I am trying to solve a specific variant of the problem mentioned here:

Given a string s and a string t, check if s is subsequence of t.

I wrote an algorithm that works fine for the above question:

def isSubsequence(s, t):
        """
        :type s: str
        :type t: str
        :rtype: bool
        """
        i = 0

        for x in t:
            if i<len(s) and x==s[i]:
                i = i + 1

        return i==len(s)

Now there is a particular use case:

If there are lots of incoming S, say S1, S2, ... , Sk where k >= 1 Billion, and you want to check one by one to see if T has its subsequence.

There is a hint:

/**
 * If we check each sk in this way, then it would be O(kn) time where k is the number of s and t is the length of t. 
 * This is inefficient. 
 * Since there is a lot of s, it would be reasonable to preprocess t to generate something that is easy to search for if a character of s is in t. 
 * Sounds like a HashMap, which is super suitable for search for existing stuff. 
 */

But the logic seems like inverting the logic of the algorithm above algorithm, if s is traversed and the character is searched in t using hashmap, it will not be always correct as a hashmap of t will have only 1 index for that character and there is no guarantee that the order will be preserved.

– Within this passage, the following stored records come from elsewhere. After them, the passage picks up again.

First-principles data

Formula; Symmetry; System; Method; Remark; Highest zone-center phonon [cm⁻¹]
Sn₅GeSi₃C; Cm; -1.5% (001) biaxial strain; DFT (r2SCAN); without LO-TO splitting; 554
YPt2Cu; P4/mmm; on the lattice of YPt2Pd; DFT-PBEsol; without LO-TO splitting; 203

Calculated properties

At the r2SCAN level, neutral fluorine in an interstitial position in FeBiO2S in P4mm (supercell size: 30 atoms) (remark: doubtful) shows a net magnetic moment of the simulation cell (spin only) of 0.453 μ_B and a largest local magnetic moment (spin contribution) of 3.651 μ_B. According to r2SCAN, a neutral cesium-site vacancy in ordered CsCl0.5Br0.5 in P4/mmm (supercell size: 32 atoms) has a net magnetic moment of the simulation cell (spin only) of 0.944 μ_B and a largest local magnetic moment (spin contribution) of 0.065 μ_B. According to PBE, iron-site platinum (8-fold site) in CoRh4Fe5 in P4/m (6.67% Pt doping) has a net magnetic moment of the simulation cell (spin only) of 60.18 μ_B and a largest local magnetic moment (spin contribution) of 3.153 μ_B. At the PBE+U level, Pb substituting for Bi (site 2 of 2) in NiBi2TiS6 in R3 (1 in 8) (remark: not the ground state; doubtful: the moment doesn't fit the electron count, so bands are partly filled on this k-mesh) shows a net magnetic moment of the simulation cell (spin only) of 7.91 μ_B and a largest local magnetic moment (spin contribution) of 1.558 μ_B. According to PBE, sulfur-site phosphorus (site 3 of 4) in ordered Cd0.25Zn0.75S in P3m1 (site fraction 1/16) (remark: doubtful: the moment doesn't fit the electron count, so bands are partly filled on this k-mesh) has a net magnetic moment of the simulation cell (spin only) of 0.779 μ_B and a largest local magnetic moment (spin contribution) of 0.198 μ_B. According to PBEsol, copper-site lithium in GeCu2O4 in Fddd (site fraction 1/8) (remark: doubtful) has a net magnetic moment of the simulation cell (spin only) of 0.067 μ_B. At the r2SCAN level, a neutral O vacancy (site 3 of 3) in ZnV2O6 in C2 (36-atom cell) shows a net magnetic moment of the simulation cell (spin only) of 2 μ_B and a largest local magnetic moment (spin contribution) of 0.658 μ_B. At the PBE level, a neutral magnesium-site vacancy (site 2 of 2) in Mg4GeSiO8 in P3m1 (supercell size: 28 atoms) shows a net magnetic moment of the simulation cell (spin only) of 2 μ_B and a largest local magnetic moment (spin contribution) of 0.212 μ_B. At the PBEsol level, a neutral Co interstitial in ZnCo2S4 in Fd-3m (28-atom cell) (remark: doubtful: the moment doesn't fit the electron count, so bands are partly filled on this k-mesh) shows a net magnetic moment of the simulation cell (spin only) of 0.555 μ_B and a largest local magnetic moment (spin contribution) of 0.269 μ_B. At the r2SCAN level, a neutral Al vacancy in CoNi3Al4 in Im-3m (32-atom cell) (remark: doubtful) shows a net magnetic moment of the simulation cell (spin only) of 5.921 μ_B. At the PBEsol level, lanthanum-site calcium in AlLaO3 in Imma (25% Ca doping) (remark: doubtful) shows a net magnetic moment of the simulation cell (spin only) of 0.129 μ_B and a largest local magnetic moment (spin contribution) of 0.014 μ_B. At the PBE level, chlorine-site oxygen in Na2HCl in C2/m (biaxial ε∥ = +0.5% in (10-10) ({211} in cubic indices), 1/9 substitution) shows a net magnetic moment of the simulation cell (spin only) of 0.999 μ_B and a largest local magnetic moment (spin contribution) of 0.647 μ_B.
{"formula": "Ti2Si2O7", "sg": "C2/m", "xc": "HSE06", "magnetization M [Bohr magnetons per atom]": 0.00}
{"formula": "MnIr2Al4", "sg": "R-3m", "xc": "r²SCAN", "energy lowering from the most stable collinear to a spiral spin structure [meV per magnetic atom]": 0.0, "spin-spiral rotation angle per unit length [° per nm]": 0, "deviation from collinearity of the nearest mutually rotated spins in the spin spiral [deg]": 0.00, "portion of the energy cost of twisting the magnetic order offset by frustrated couplings [%]": 20}
{"formula": "AlPO4 (aluminum phosphate)", "sg": "P21/c", "case": "(10-1) face", "xc": "r²SCAN", "ionization potential (IP) [eV]": 8.56}
{"formula": "Zn2AlP5", "sg": "I-4", "xc": "LAK", "magnetization M [Bohr magnetons per atom]": 0.00}
{"formula": "VMnAu", "sg": "P4/nmm", "xc": "GGA-PBEsol", "magnetization M [Bohr magnetons per atom]": 0.00}
{"formula": "ZrSn2O4", "sg": "P21/c", "xc": "HSE06", "theoretical band gap [eV]": 2.53}
{"formula": "WBeB", "sg": "P-6m2", "xc": "r²SCAN", "magnetization M [Bohr magnetons per atom]": 0.00}
{"formula": "Ni3FeGaTcO8", "sg": "R3m", "xc": "r2SCAN+U", "theoretical density [g/cc]": 5.96}
{"formula": "ScVWO7", "sg": "C2/m", "xc": "r2SCAN+rVV10", "magnetization M [Bohr magnetons per atom]": 0.00}
{"formula": "Nb4P3N", "sg": "P63/mmc", "xc": "r2SCAN+rVV10", "theoretical band gap [eV]": 0.00}
{"formula": "TlGeSe3", "sg": "P21/c", "xc": "r²SCAN", "theoretical density [g/cc]": 5.36, "E_compound − E_competing phases [meV per atom]": 31, "E_coh [eV/atom]": 3.06}
{"formula": "YNiO3 (yttrium nickelate)", "sg": "P21/c", "xc": "r2SCAN+U", "G [GPa]": 88, "Young modulus [GPa]": 229}
{"formula": "D019 Mg3Sn", "xc": "r²SCAN", "volume [Å3/atom]": 22.2}
{"formula": "Zr6Si", "sg": "Fmmm", "xc": "r²SCAN", "volume [Å3/atom]": 21.8}
{"formula": "ScHfMnCo3", "sg": "R3m", "case": "(01-12) face", "xc": "r2SCAN+rVV10", "surface energy [J m⁻²]": 2.48}
{"formula": "Cs2RbNbSe4", "sg": "Pnma", "xc": "HSEsol", "magnetization M [Bohr magnetons per atom]": 0.00}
- Heusler Ni2MnSn (Fm-3m), (110) surface, 8.4 Å film: RPBE density of states N(E) averaged over approximately EF ± 0.2 eV 0.613 states/eV per atom, spin polarization P close to the Fermi level -29.80 %, largest on-site spin moment 3.901 Bohr magnetons
- niobium monophosphide (#109), (110) slab, 7.1 Å slab: rev-vdW-DF2 computed energy gap 0.00 eV [observed: bulk NbP (non-centrosymmetric tetragonal, I41md): band gap = 0 eV (metallic, no gap)]
- Na3Ag2F5 (#71): PBE+D3(BJ) computed energy gap 0.98 eV
- ordered AlTe0.5Se0.5, As-on-Te substitution (AsTe) (site 3 of 3) in a sheet, 16.7% As-doped: PBE+D3(BJ) EA 4.96 eV
- HfNbCN (#160): rev-vdW-DF2 density of states N(E) averaged over approximately EF ± 0.4 eV 0.311 states/eV per atom
- Ru2CoAl3 (#65): SevenNet-0 (machine-learned potential) (remark: without LO-TO splitting) highest optical phonon frequency at Γ 304 cm^-1
- BaLu2Zr (#187), (11-20) slab, 5.2 Å slab: DFT (PBEsol) average nearest-neighbor distance 3.240 angstrom, geometric slab thickness excluding atomic radii 5.169 angstrom, shortest interatomic contact 2.885 angstrom
- TaMoC2 (P-6m2): DFT (PBE) elastic stiffness c33 788.4 GPa, elastic stiffness c44 157.2 GPa, Poisson's ratio from the Hill-averaged bulk and shear moduli 0.260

Simulation summary

[HSEsol+SOC] AlYI4 (C2/m, monoclinic): computed bandgap energy = 1.03 eV
[PBE0] KTlZn2F6 (Fm-3m): computed bandgap energy = 6.41 eV
[HISS] InGaSe2I2 (Cm): computed bandgap energy = 2.42 eV
[rev-vdW-DF2] PtIr2Si4 (R-3m), at 3 GPa: computed bandgap energy = 0.00 eV
[HSE] Pb3Zn2Te5 (I-4m2): computed bandgap energy = 0.79 eV
[r2SCAN+SOC] NbLi3O4 (I4/mmm, tetragonal), at 4.5 GPa: computed bandgap energy = 1.63 eV
[LDA] LaCuGe3 (I4mm): computed bandgap energy = 0.00 eV
[B1WC] AlIn3SbAs3 (Pm): computed bandgap energy = 0.26 eV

So, I am stuck at how to optimize the algorithm for the above use case?

Thanks for your help.

For each i less than len(t) , and each character c that occurs in t , make a mapping from (i,c)->j , where j is the first index >= i that at which c occurs.

Then you can iterate through each Sk, using the map to find the next occurrence of each required character, if it exists.

This is essentially making a deterministic finite automaton that matches subsequences of t ( https://en.wikipedia.org/wiki/Deterministic_finite_automaton ).

You can preprocess t to create a list of all possible subsequences (keep in mind that t will have 2^len(t)-1 subsequences). You can turn this into a hashtable and then iterate over your list of s , checking for each s in the table. the advantage is you don't have to iterate over t for each s .

By the way, if you get stuck on preprocessing t for a list of all subsequences, you should look into powerset and its implementation in python.